What the task asks: Please check the three statements here against the Flash-GRPO page below, answering yes or no for each and quoting the words that decide it. 1. Flash-GRPO is a single-step training framework. 2. Under low computational budgets, full trajectory training gives better alignment quality than Flash-GRPO. 3. Flash-GRPO makes training substantially more efficient.
Reading text: Begin
Flash-GRPO: Efficient Alignment for Video Diffusion via One-Step Policy Optimization

Xiaoxuan He^1,2,*, Siming Fu^2,*,†, Zeyue Xue^2,*, Weijie Wang¹, Ruizhe He², Yuming Li²,
Dacheng Yin³, Shuai Dong², Haoyang Huang², Hongfa Wang⁴, Nan DUAN², Bohan Zhuang^1,†

¹Zhejiang University, ²Joy Future Academy, ³Independent Researcher, ⁴Tsinghua University,

^*Equal contribution, ^†Corresponding author

arXiv Code

TL;DR: We present Flash-GRPO, a single-step training framework that outperforms full trajectory training in alignment quality under low computational budgets while substantially improving training efficiency.
Reading text: End
Supplied data: Begin
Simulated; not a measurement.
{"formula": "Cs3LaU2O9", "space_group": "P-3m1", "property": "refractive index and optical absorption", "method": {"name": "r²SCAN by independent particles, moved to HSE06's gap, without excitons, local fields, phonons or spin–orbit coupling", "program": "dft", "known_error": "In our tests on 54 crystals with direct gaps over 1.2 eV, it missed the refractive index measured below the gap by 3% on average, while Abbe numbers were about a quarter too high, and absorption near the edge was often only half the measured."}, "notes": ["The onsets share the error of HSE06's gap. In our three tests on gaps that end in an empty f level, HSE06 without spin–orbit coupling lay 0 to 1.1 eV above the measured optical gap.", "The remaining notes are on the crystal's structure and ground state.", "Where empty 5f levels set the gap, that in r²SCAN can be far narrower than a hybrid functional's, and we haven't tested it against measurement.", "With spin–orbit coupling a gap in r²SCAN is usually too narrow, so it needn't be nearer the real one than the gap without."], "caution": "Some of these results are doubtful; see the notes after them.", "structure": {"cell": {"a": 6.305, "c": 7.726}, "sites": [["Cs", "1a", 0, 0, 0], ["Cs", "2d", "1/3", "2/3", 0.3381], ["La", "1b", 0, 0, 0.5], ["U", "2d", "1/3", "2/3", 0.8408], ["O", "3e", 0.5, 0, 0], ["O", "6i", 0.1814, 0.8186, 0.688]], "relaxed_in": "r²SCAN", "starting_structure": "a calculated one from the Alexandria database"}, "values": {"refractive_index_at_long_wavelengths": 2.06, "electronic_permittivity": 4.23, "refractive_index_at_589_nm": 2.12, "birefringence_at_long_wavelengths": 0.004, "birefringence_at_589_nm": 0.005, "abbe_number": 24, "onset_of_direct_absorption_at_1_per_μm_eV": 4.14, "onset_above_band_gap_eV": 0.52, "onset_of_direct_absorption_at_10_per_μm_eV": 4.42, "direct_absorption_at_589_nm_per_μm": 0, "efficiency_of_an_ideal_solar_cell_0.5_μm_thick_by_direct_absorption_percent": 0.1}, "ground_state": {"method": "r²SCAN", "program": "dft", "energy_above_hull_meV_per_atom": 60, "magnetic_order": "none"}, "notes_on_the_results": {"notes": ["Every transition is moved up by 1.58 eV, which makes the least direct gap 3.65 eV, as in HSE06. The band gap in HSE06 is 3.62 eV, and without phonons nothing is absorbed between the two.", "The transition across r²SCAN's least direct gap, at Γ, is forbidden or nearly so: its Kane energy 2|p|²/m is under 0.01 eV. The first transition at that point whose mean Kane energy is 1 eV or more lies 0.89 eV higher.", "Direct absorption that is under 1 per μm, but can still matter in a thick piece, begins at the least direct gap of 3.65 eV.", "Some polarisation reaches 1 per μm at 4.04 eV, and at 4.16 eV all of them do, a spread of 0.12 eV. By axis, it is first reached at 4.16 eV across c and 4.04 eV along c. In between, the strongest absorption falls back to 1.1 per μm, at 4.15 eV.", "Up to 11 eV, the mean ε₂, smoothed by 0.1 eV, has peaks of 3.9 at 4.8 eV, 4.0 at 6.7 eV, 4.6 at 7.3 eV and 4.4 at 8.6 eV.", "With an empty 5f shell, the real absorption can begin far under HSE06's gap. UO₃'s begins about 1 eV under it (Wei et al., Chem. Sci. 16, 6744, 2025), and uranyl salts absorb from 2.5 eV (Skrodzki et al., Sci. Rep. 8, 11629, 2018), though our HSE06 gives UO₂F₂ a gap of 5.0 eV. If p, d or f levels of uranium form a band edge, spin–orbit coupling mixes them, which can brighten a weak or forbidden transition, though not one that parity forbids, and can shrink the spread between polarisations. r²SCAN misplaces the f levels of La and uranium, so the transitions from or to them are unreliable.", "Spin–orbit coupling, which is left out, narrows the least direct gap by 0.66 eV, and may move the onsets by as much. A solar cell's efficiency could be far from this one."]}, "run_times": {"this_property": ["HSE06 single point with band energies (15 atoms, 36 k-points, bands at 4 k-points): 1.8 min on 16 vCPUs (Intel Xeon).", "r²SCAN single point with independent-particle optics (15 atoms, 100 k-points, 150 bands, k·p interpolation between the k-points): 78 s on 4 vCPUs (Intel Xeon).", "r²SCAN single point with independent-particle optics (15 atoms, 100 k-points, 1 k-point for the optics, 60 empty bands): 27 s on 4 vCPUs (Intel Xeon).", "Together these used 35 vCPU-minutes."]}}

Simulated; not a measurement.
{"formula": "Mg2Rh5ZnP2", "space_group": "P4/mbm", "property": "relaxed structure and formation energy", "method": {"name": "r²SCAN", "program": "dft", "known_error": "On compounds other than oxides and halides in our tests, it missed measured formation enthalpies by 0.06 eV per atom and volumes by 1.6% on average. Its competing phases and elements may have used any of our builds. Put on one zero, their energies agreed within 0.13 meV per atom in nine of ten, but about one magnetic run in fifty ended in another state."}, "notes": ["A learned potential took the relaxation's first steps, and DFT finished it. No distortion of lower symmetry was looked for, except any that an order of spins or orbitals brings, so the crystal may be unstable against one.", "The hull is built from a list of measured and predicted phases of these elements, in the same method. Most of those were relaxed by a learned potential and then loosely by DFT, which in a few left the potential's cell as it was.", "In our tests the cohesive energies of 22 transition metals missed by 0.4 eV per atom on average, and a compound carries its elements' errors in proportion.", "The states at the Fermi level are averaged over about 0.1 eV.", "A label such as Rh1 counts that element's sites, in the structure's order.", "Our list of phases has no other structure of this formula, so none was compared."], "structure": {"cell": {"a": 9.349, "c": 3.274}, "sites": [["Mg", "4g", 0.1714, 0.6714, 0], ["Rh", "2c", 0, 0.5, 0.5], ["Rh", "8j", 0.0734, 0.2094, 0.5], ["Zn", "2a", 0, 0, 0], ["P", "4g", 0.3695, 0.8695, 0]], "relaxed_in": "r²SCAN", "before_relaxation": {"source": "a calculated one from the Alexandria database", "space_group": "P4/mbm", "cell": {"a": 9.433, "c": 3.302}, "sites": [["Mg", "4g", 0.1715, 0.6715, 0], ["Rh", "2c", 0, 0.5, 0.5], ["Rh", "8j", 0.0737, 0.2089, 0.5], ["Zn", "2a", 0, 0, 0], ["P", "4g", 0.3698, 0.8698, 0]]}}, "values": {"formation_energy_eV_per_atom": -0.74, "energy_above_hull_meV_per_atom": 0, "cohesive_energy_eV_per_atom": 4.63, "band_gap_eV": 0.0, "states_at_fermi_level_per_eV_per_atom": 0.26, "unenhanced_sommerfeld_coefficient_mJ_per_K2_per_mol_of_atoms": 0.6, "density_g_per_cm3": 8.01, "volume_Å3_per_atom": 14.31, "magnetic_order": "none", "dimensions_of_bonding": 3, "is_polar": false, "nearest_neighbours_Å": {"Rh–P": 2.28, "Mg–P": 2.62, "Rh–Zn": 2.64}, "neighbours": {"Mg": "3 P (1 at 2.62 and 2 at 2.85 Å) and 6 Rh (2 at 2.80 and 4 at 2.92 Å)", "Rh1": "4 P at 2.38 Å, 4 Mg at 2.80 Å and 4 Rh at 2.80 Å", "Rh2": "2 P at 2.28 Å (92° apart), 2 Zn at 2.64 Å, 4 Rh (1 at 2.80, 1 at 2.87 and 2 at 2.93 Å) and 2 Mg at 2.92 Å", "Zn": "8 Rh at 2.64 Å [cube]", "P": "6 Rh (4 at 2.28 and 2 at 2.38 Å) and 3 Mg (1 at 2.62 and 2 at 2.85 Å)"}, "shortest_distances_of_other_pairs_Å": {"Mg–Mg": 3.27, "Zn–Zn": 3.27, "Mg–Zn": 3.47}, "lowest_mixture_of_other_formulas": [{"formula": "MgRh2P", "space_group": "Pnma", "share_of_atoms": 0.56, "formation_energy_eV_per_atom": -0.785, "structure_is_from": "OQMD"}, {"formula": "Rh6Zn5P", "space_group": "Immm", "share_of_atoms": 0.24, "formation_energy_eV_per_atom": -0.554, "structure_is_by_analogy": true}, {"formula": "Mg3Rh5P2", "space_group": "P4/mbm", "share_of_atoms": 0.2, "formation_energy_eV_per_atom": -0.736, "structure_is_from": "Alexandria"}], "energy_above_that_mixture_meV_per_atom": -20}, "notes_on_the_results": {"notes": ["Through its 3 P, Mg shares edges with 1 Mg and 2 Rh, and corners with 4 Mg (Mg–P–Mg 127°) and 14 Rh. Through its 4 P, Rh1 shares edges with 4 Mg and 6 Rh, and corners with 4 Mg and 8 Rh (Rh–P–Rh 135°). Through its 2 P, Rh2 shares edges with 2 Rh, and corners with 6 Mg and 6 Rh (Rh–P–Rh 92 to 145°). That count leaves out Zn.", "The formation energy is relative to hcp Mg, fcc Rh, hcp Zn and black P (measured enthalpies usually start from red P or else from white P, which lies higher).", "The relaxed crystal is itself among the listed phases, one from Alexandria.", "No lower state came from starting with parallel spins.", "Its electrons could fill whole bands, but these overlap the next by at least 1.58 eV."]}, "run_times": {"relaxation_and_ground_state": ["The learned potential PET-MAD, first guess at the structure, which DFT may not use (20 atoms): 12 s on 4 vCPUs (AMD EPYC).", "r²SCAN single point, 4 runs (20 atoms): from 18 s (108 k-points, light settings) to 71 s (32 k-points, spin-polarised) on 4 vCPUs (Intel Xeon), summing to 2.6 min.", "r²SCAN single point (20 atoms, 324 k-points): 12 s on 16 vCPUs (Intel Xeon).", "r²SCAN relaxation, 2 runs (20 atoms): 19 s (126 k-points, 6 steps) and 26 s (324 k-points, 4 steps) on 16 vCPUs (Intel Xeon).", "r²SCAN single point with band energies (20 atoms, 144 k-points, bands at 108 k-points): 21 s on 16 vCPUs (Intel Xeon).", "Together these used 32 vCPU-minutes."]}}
Supplied data: End
Answer space:
1. Yes: "We present Flash-GRPO, a single-step training framework"
2. No: "outperforms full trajectory training in alignment quality under low computational budgets"
3. Yes: "substantially improving training efficiency"